QUOTE (Supes @ Jun 24 2004, 10:29 PM)
QUOTE
4) I liked the set up of the character in SPIDERMAN. It was faithful to its source, unlike the nonsense of say, SUPERMAN, BATMAN, BATMAN FOREVER, THE HULK, and DAREDEVIL, to name a few off the top of my head.
Just a note on this comment Civ, I see what you've said with most, but I'm curious about the inclusion of Batman. Apart from making Jack Napier the Joker and the killer of Bruce Wayne's parents what else was out of place here in the history of The Batman?
Actually, I think in the case of Batman, that's enough. Batman's parents were murdered by a stranger. he fights crime because crime, as a faceless entity, killed his parents. Much later a comic book writer in a weak moment gave that stranger a name, and allowed Batman a moment of accidental catharsis when the guy stepped in front of a truck. bad move, that.
Worse in the movie: the Joker killed Batman's parents? Ok, so where is his motivation when he gets to kill the Joker? Is his childhood anger against all criminals not now resolved? Shouldn't he just retire? I think this shift, to make the Joker somehow "more villainous," is weak and unnecessary. It really bugged me the first time I saw it. I also found it weak and unnecessary when DAREDEVIL cribbed the device, making the Kingpin the man responsible for killing Murdock's drunken-palooka dad. At least Daredevil never really derived his motivation from revenge, even if that lame duck of a film tried to make the claim. But Batman! Revenge is all he's got!

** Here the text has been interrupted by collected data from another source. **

Ni -3.438 6.082 0.469
Si 0.846 8.458 0.471
N -1.903 2.437 19.924
N 2.139 5.364 19.903
N 0.242 7.666 19.917
N -12.416 11.509 19.925
N -9.488 11.824 19.906
N -6.497 12.125 19.926
N -14.309 13.854 19.919
N -11.359 14.149 19.904
N -8.415 14.457 19.9
N -10.294 16.795 19.917
N -3.801 4.75 19.964
N -0.84 5.051 19.951
N -5.695 7.109 19.98
N -2.747 7.384 19.996
N -10.554 9.184 19.959
N -7.588 9.476 19.951
N -4.634 9.766 19.971
N -1.7 10.045 20.001
N -3.565 12.411 19.983
Ta 1.862 7.042 21.324
Ta -7.904 11.197 21.326
Ta -9.766 13.466 21.331
Ta -0.34 1.745 21.382
Ta 0.819 4.392 21.363
Ta -4.139 6.348 21.449
Ta -1.116 6.737 21.421
Ta -5.986 8.781 21.414
Ta -0.087 9.301 21.376
Ta -4.951 11.445 21.409
Ta -12.706 13.131 21.354
Ta -6.839 13.784 21.362
Ta -11.604 15.769 21.408
Ta -8.736 16.132 21.385
Ta -2.147 4.115 21.474
Ta -7.13 6.185 21.466
Ta -8.928 8.512 21.467
Ta -3.072 9.076 21.471
Ta -10.824 10.837 21.452
Ni -10.79 14.212 1.741
Si -9.945 16.361 1.746
Si -7.126 12.453 1.812
Si -12.492 12.697 1.833
Ni -0.77 3.129 1.935
Ni 1.791 3.697 1.895
Si 0.151 5.321 1.919
Si 2.63 7.2 1.949
Si -9.837 10.746 1.918
Ni -8.206 14.814 1.864
Ni -10.758 8.615 1.971
Ni -3.243 3.879 2.144
Si -4.981 5.365 2.096
Si -7.445 6.951 2.13
Ni -5.746 8.592 2.134
Si -2.346 7.147 2.155
Ni -0.649 8.686 2.216
Ni -8.216 9.197 2.201
Si -4.842 10.776 2.184
Ni -3.184 9.29 2.26
Ni -0.741 0.915 3.453
Si 0.952 2.409 3.538
Si 3.509 4.288 3.451
Ni -13.473 11.374 3.51
Ni -10.886 12.082 3.498
Si -9.197 13.587 3.506
Ni 1.814 5.831 3.6
Si -11.766 9.881 3.582
Ni -8.334 11.403 3.636
Si -1.572 4.384 3.686
Ni -0.721 6.54 3.739
Si -9.281 7.969 3.731
Ni -3.299 5.859 3.785
Si 0.961 8.042 3.761
Si -6.681 9.842 3.81
Ni -5.837 12.05 3.765
Ni -5.859 6.509 3.89
Si -4.203 8.029 3.852
Si -1.587 9.903 3.873
Ni -3.301 11.371 3.855
Si -9.976 16.361 5.136
Ni -0.588 3.034 5.225
Ni 1.958 3.694 5.204
Si 2.85 7.09 5.216
Si -9.997 10.815 5.24
Si -12.504 12.648 5.168
Ni -10.835 14.178 5.153
Ni -8.288 14.856 5.229
Si 0.289 5.217 5.305
Ni -10.874 8.617 5.346
Si -7.449 12.679 5.325
Ni -3.132 3.719 5.368
Si -2.307 7.109 5.437
Ni -8.335 9.273 5.373
Si -4.84 5.195 5.462
Si -7.475 7.097 5.506
Ni -0.607 8.598 5.484
Ni -3.215 9.273 5.507
Si -4.927 10.782 5.484
Ni -5.774 8.607 5.561
Ni -0.666 0.927 6.812
Ni -13.475 11.403 6.846
Si 0.982 2.467 6.911
Ni 1.94 5.801 6.9
Ni -10.959 12.08 6.914
Si -9.296 13.629 6.902
Si -11.763 15.385 6.877
Si -1.465 4.308 6.956
Ni -0.623 6.469 6.996
Si 1.122 7.969 7.031
Si -11.787 9.87 6.998
Ni -8.465 11.414 6.952
Ni -3.188 5.78 7.083
Ni -5.812 6.459 7.099
Si -9.351 7.989 7.063
Ni -3.319 11.321 7.142
Ni -5.919 12.068 7.117
Si -4.102 7.961 7.19
Si -1.621 9.832 7.166
Si -6.841 9.88 7.162
Si -10.01 16.416 8.458
Ni -0.487 3.171 8.629
Ni 2.003 3.681 8.561
Si -4.799 5.058 8.62
Si 3.019 6.999 8.579
Ni -0.5 8.457 8.58
Si -10.003 10.858 8.627
Si -12.536 12.618 8.575
Si -7.623 12.715 8.644
Ni -10.835 14.183 8.611
Ni -8.311 14.922 8.55
Ni -2.994 3.674 8.687
Si 0.477 5.319 8.672
Si -7.439 7.037 8.709
Ni -5.753 8.589 8.668
Ni -8.427 9.131 8.746
Si -2.191 6.904 8.843
Ni -10.979 8.591 8.825
Si -4.919 10.818 8.771
Ni -3.143 9.122 8.924
Ni -13.659 11.464 10.188
Ni 2.155 5.652 10.382
Ni -0.227 6.68 10.358
Ni -3.076 11.271 10.437
Ni -11.09 12.129 10.367
Si 0.857 2.568 10.468
Si -1.148 4.624 10.488
Ni -3.253 5.578 10.451
Si -9.554 7.585 10.507
Si -12.05 9.924 10.524
Ni -6.367 11.937 10.498
Si -12.092 14.596 10.495
Si -9.482 14.721 10.496
Ni -1.767 2.426 10.625
Si 4.439 5.96 10.578
Si -4.189 7.774 10.553
Si 1.112 8.562 10.601
Si -1.506 8.661 10.644
Si -8.781 12.177 10.65
Si -5.696 5.49 10.724
Si -7.324 9.774 10.665
Ni -5.01 9.819 10.75
Ni -9.725 9.926 10.706
Ni -6.593 7.576 10.778
Ta 0.678 4.412 12.637
Ta -12.748 13.18 12.623
Ta -2.324 4.096 12.743
Ta -1.261 6.7 12.698
Ta 1.75 7 12.687
Ta -3.092 9.116 12.733
Ta -13.8 10.526 12.694
Ta -9.754 13.482 12.728
Ta -6.699 13.806 12.661
Ta -11.681 15.834 12.727
Ta -0.379 1.758 12.769
Ta -4.164 6.45 12.813
Ta -8.835 8.549 12.806
Ta -0.139 9.395 12.777
Ta -10.811 10.906 12.772
Ta -7.83 11.191 12.81
Ta -4.882 11.483 12.755
Ta -7.119 6.168 12.852
Ta -5.991 8.842 12.879
N 2.062 5.362 14.147
N -1.968 2.42 14.173
N 0.998 2.738 14.153
N -3.87 4.779 14.238
N -0.915 5.064 14.157
N -2.794 7.436 14.217
N 0.162 7.697 14.168
N -10.517 9.202 14.196
N -1.702 10.066 14.246
N -12.435 11.518 14.161
N -9.447 11.828 14.221
N -6.47 12.141 14.22
N -11.377 14.157 14.151
N -8.362 14.462 14.161
N -10.287 16.795 14.176
N -8.655 6.856 14.263
N -5.719 7.14 14.279
N -7.543 9.501 14.281
N -4.627 9.794 14.256
Ta -0.344 1.746 15.607
Ta -2.234 4.084 15.621
Ta 0.725 4.383 15.577
Ta -1.16 6.725 15.615
Ta 1.798 7.019 15.595
Ta -10.821 10.852 15.626
Ta -12.715 13.186 15.579
Ta -9.746 13.489 15.605
Ta -6.776 13.791 15.608
Ta -11.642 15.818 15.595
Ta -8.674 16.12 15.596
Ta -7.061 6.154 15.695
Ta -4.113 6.439 15.674
Ta -8.932 8.514 15.667
Ta -5.975 8.8 15.698
Ta -3.031 9.081 15.664
Ta -0.083 9.361 15.653
Ta -7.853 11.158 15.655
Ta -4.897 11.446 15.664
N -1.949 2.431 17.05
N 2.083 5.357 17.032
N -12.436 11.526 17.043
N -14.318 13.87 17.034
N -11.364 14.161 17.032
N -8.396 14.465 17.042
N -10.284 16.795 17.041
N -3.831 4.767 17.093
N -0.875 5.065 17.058
N -5.705 7.119 17.127
N -2.754 7.411 17.102
N 0.198 7.697 17.064
N -10.549 9.191 17.074
N -7.588 9.482 17.105
N -4.622 9.77 17.116
N -1.679 10.048 17.116
N -9.475 11.826 17.062
N -6.506 12.13 17.078
N -3.553 12.415 17.116
Ta -0.331 1.748 18.491
Ta -2.209 4.085 18.527
Ta 0.749 4.381 18.489
Ta -1.139 6.717 18.524
Ta 1.827 7.018 18.483
Ta -0.062 9.354 18.532
Ta -10.827 10.841 18.518
Ta -7.864 11.14 18.51
Ta -4.903 11.431 18.543
Ta -12.708 13.182 18.48
Ta -9.753 13.483 18.479
Ta -6.788 13.783 18.507
Ta -11.63 15.819 18.487
Ta -8.672 16.116 18.492
Ta -7.057 6.142 18.571
Ta -4.095 6.425 18.559
Ta -8.938 8.503 18.55
Ta -5.979 8.784 18.556
Ta -3.021 9.067 18.565

A periodic cell (N57Ni72Si72Ta76), relaxed in r2SCAN with the first 58 atoms held:
277
Lattice="5.1101 5.5699 0 -15.3303 11.1397 0 -0.7997 1.3897 23.2833" pbc="T T T"
Ni -5.706 10.782 0.133
Si 3.203 4.311 0.188
Ni 1.537 6.147 0.25
Si -11.714 9.911 0.244
Ni -13.407 11.469 0.21
Si -9.02 13.521 0.212
Ni -1.057 0.913 0.331
Si 0.641 2.353 0.281
Si -1.726 4.547 0.31
Si -9.802 7.371 0.289
Si -7.123 8.72 0.261
Ni -8.191 11.133 0.304
Ni -10.764 12.067 0.304
Ni -5.947 6.6 0.428
Ni -0.877 6.773 0.406
Si -4.217 8.342 0.368
Si -1.801 9.191 0.352
Ni -3.2 11.145 0.428
Ni -3.438 6.082 0.469
Si 0.846 8.458 0.471
N -1.903 2.437 19.924
N 2.139 5.364 19.903
N 0.242 7.666 19.917
N -12.416 11.509 19.925
N -9.488 11.824 19.906
N -6.497 12.125 19.926
N -14.309 13.854 19.919
N -11.359 14.149 19.904
N -8.415 14.457 19.9
N -10.294 16.795 19.917
N -3.801 4.75 19.964
N -0.84 5.051 19.951
N -5.695 7.109 19.98
N -2.747 7.384 19.996
N -10.554 9.184 19.959
N -7.588 9.476 19.951
N -4.634 9.766 19.971
N -1.7 10.045 20.001
N -3.565 12.411 19.983
Ta 1.862 7.042 21.324
Ta -7.904 11.197 21.326
Ta -9.766 13.466 21.331
Ta -0.34 1.745 21.382
Ta 0.819 4.392 21.363
Ta -4.139 6.348 21.449
Ta -1.116 6.737 21.421
Ta -5.986 8.781 21.414
Ta -0.087 9.301 21.376
Ta -4.951 11.445 21.409
Ta -12.706 13.131 21.354
Ta -6.839 13.784 21.362
Ta -11.604 15.769 21.408
Ta -8.736 16.132 21.385
Ta -2.147 4.115 21.474
Ta -7.13 6.185 21.466
Ta -8.928 8.512 21.467
Ta -3.072 9.076 21.471
Ta -10.824 10.837 21.452
Ni -10.789 14.215 1.739
Si -9.945 16.363 1.742
Si -7.124 12.455 1.808
Si -12.494 12.705 1.827
Ni -0.767 3.138 1.938
Ni 1.789 3.707 1.891
Si 0.151 5.334 1.925
Si 2.63 7.212 1.945
Si -9.835 10.744 1.916
Ni -8.206 14.818 1.86
Ni -10.756 8.614 1.97
Ni -3.24 3.89 2.143
Si -4.977 5.378 2.106
Si -7.434 6.95 2.136
Ni -5.738 8.594 2.138
Si -2.335 7.156 2.156
Ni -0.643 8.699 2.221
Ni -8.209 9.199 2.206
Si -4.833 10.78 2.185
Ni -3.173 9.297 2.265
Ni -0.737 0.924 3.443
Si 3.508 4.298 3.445
Si 0.957 2.418 3.535
Ni -13.474 11.382 3.503
Ni -10.888 12.088 3.487
Si -9.198 13.589 3.498
Ni 1.819 5.847 3.598
Si -11.769 9.888 3.572
Ni -8.333 11.406 3.629
Si -1.564 4.401 3.686
Si -9.278 7.966 3.725
Ni -3.286 5.878 3.788
Ni -0.713 6.558 3.754
Si 0.966 8.065 3.773
Si -6.672 9.848 3.812
Ni -5.834 12.054 3.762
Ni -5.843 6.522 3.906
Si -4.188 8.048 3.87
Si -1.572 9.912 3.892
Ni -3.289 11.375 3.862
Ni -10.835 14.186 5.144
Si -9.976 16.37 5.129
Ni -0.574 3.048 5.222
Ni 1.967 3.702 5.203
Si 2.869 7.102 5.21
Si -10.005 10.822 5.228
Si -12.503 12.655 5.162
Ni -8.291 14.863 5.219
Si 0.306 5.229 5.308
Ni -10.879 8.623 5.332
Si -7.454 12.686 5.315
Ni -3.107 3.749 5.372
Ni -8.342 9.283 5.354
Si -4.803 5.232 5.493
Si -7.471 7.103 5.515
Si -2.288 7.125 5.463
Ni -0.588 8.628 5.515
Ni -3.199 9.29 5.531
Si -4.915 10.797 5.491
Ni -5.771 8.618 5.57
Ni -0.654 0.935 6.81
Ni -13.472 11.407 6.837
Si 0.985 2.479 6.915
Ni 1.964 5.815 6.903
Ni -8.483 11.428 6.942
Ni -10.963 12.084 6.907
Si -9.301 13.637 6.892
Si -11.755 15.387 6.877
Si -1.434 4.334 6.965
Ni -0.582 6.482 6.996
Si -9.354 7.995 7.043
Si 1.177 7.981 7.013
Si -11.79 9.872 6.986
Ni -5.815 6.479 7.12
Si -6.87 9.906 7.126
Ni -5.931 12.087 7.106
Ni -3.127 5.847 7.172
Si -4.112 7.972 7.193
Si -1.595 9.85 7.212
Ni -3.313 11.357 7.161
Ni -8.308 14.916 8.543
Si -9.999 16.419 8.452
Ni 2.017 3.684 8.565
Si -4.752 5.084 8.608
Si 3.048 7.012 8.593
Ni -0.343 8.479 8.559
Ni -5.825 8.641 8.623
Si -10.017 10.859 8.627
Si -12.533 12.619 8.571
Si -7.631 12.707 8.648
Ni -10.827 14.185 8.611
Ni -0.464 3.206 8.654
Ni -2.937 3.688 8.687
Si 0.513 5.343 8.689
Ni -8.449 9.147 8.715
Si -7.437 7.065 8.79
Ni -10.986 8.589 8.812
Ni -3.225 9.257 8.783
Si -4.957 10.845 8.781
Si -2.07 7.028 8.956
Ni -13.648 11.454 10.181
Ni -3.35 5.544 10.434
Ni 2.202 5.645 10.401
Ni -0.103 6.677 10.399
Ni -3.059 11.265 10.445
Ni -11.086 12.113 10.364
Si 0.881 2.551 10.464
Si -1.205 4.69 10.463
Si -9.607 7.555 10.514
Si -12.04 9.912 10.521
Ni -6.385 11.867 10.509
Si -12.074 14.59 10.5
Si -9.462 14.705 10.489
Ni -1.751 2.451 10.636
Si 4.466 5.97 10.583
Si -3.765 7.843 10.606
Si 1.078 8.619 10.589
Ni -1.575 8.701 10.646
Si -7.283 9.622 10.646
Si -8.781 12.14 10.647
Si -5.812 5.231 10.718
Ni -4.964 9.73 10.737
Ni -9.708 9.885 10.708
Ni -6.116 7.439 10.755
Ta 0.675 4.422 12.632
Ta -12.747 13.179 12.623
Ta -2.33 4.093 12.735
Ta -1.283 6.688 12.676
Ta 1.751 7.004 12.68
Ta -13.807 10.525 12.688
Ta -4.878 11.47 12.747
Ta -9.754 13.473 12.72
Ta -6.708 13.788 12.654
Ta -11.68 15.836 12.731
Ta -0.375 1.765 12.77
Ta -7.098 6.166 12.842
Ta -4.197 6.448 12.796
Ta -8.857 8.535 12.818
Ta -3.085 9.117 12.787
Ta -0.141 9.335 12.8
Ta -10.814 10.901 12.764
Ta -7.828 11.158 12.794
Ta -5.994 8.816 12.874
N 2.058 5.362 14.142
N -11.378 14.154 14.148
N -1.968 2.42 14.17
N 0.999 2.739 14.152
N -3.879 4.776 14.233
N -0.919 5.063 14.155
N -2.806 7.426 14.214
N 0.159 7.676 14.175
N -10.521 9.19 14.189
N -12.437 11.513 14.156
N -9.447 11.82 14.212
N -6.48 12.129 14.21
N -8.367 14.457 14.154
N -10.288 16.794 14.175
N -8.66 6.847 14.262
N -5.728 7.132 14.285
N -7.554 9.488 14.281
N -4.638 9.789 14.263
N -1.697 10.063 14.26
Ta -0.346 1.745 15.606
Ta -2.237 4.082 15.618
Ta 0.724 4.382 15.575
Ta -1.165 6.719 15.614
Ta 1.796 7.015 15.593
Ta -10.824 10.846 15.621
Ta -7.857 11.152 15.649
Ta -12.716 13.183 15.577
Ta -9.748 13.484 15.6
Ta -6.781 13.785 15.603
Ta -11.643 15.816 15.594
Ta -8.675 16.117 15.593
Ta -7.066 6.149 15.696
Ta -4.115 6.433 15.671
Ta -8.938 8.506 15.669
Ta -5.983 8.796 15.699
Ta -3.036 9.076 15.673
Ta -0.086 9.358 15.655
Ta -4.904 11.439 15.663
N -1.95 2.429 17.049
N 2.082 5.356 17.03
N -12.437 11.524 17.041
N -14.319 13.868 17.032
N -11.364 14.159 17.03
N -8.398 14.462 17.039
N -10.285 16.793 17.04
N -3.833 4.764 17.093
N -0.877 5.061 17.057
N -5.708 7.116 17.128
N -2.757 7.406 17.104
N 0.196 7.692 17.064
N -10.553 9.188 17.072
N -7.591 9.479 17.105
N -4.627 9.768 17.119
N -1.682 10.046 17.121
N -9.478 11.822 17.059
N -6.51 12.126 17.075
N -3.557 12.411 17.116
Ta -0.331 1.747 18.49
Ta -2.21 4.083 18.526
Ta 0.748 4.38 18.488
Ta -1.14 6.715 18.524
Ta 1.826 7.016 18.483
Ta -8.94 8.502 18.55
Ta -0.063 9.352 18.532
Ta -10.828 10.839 18.516
Ta -7.866 11.139 18.508
Ta -4.905 11.429 18.543
Ta -12.709 13.18 18.479
Ta -9.753 13.481 18.477
Ta -6.79 13.781 18.505
Ta -11.631 15.818 18.486
Ta -8.673 16.115 18.491
Ta -7.059 6.141 18.572
Ta -4.097 6.423 18.559
Ta -5.981 8.782 18.556
Ta -3.022 9.065 18.567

The changes in SUPERMAN and SPIDERMAN are frankly cosmetic in comparison. They don't affect the basic motivation of the hero. I included SUPERMAN on the list , obviously because of Brando's red S shirt, but really my biggest complaint with SUPERMAN was how he travelled back in time at the end to save Lois Lane. With SPIDERMAN my biggest complaint was when the rough construction worker shouted from the bridge at the Green Goblin: "Fuck you, Afghanistan! Weesa gonna bomb you!" and then people started throwing rocks and garbage from the Brooklyn Bridge. That bit made me squirm.
"I had a lot of different ideas. At one point, Luke, Leia and Ben were all going to be little people, and we did screen tests to see if we could do that." -George Lucas, in STAR WARS: the Annotated Screenplays (p197).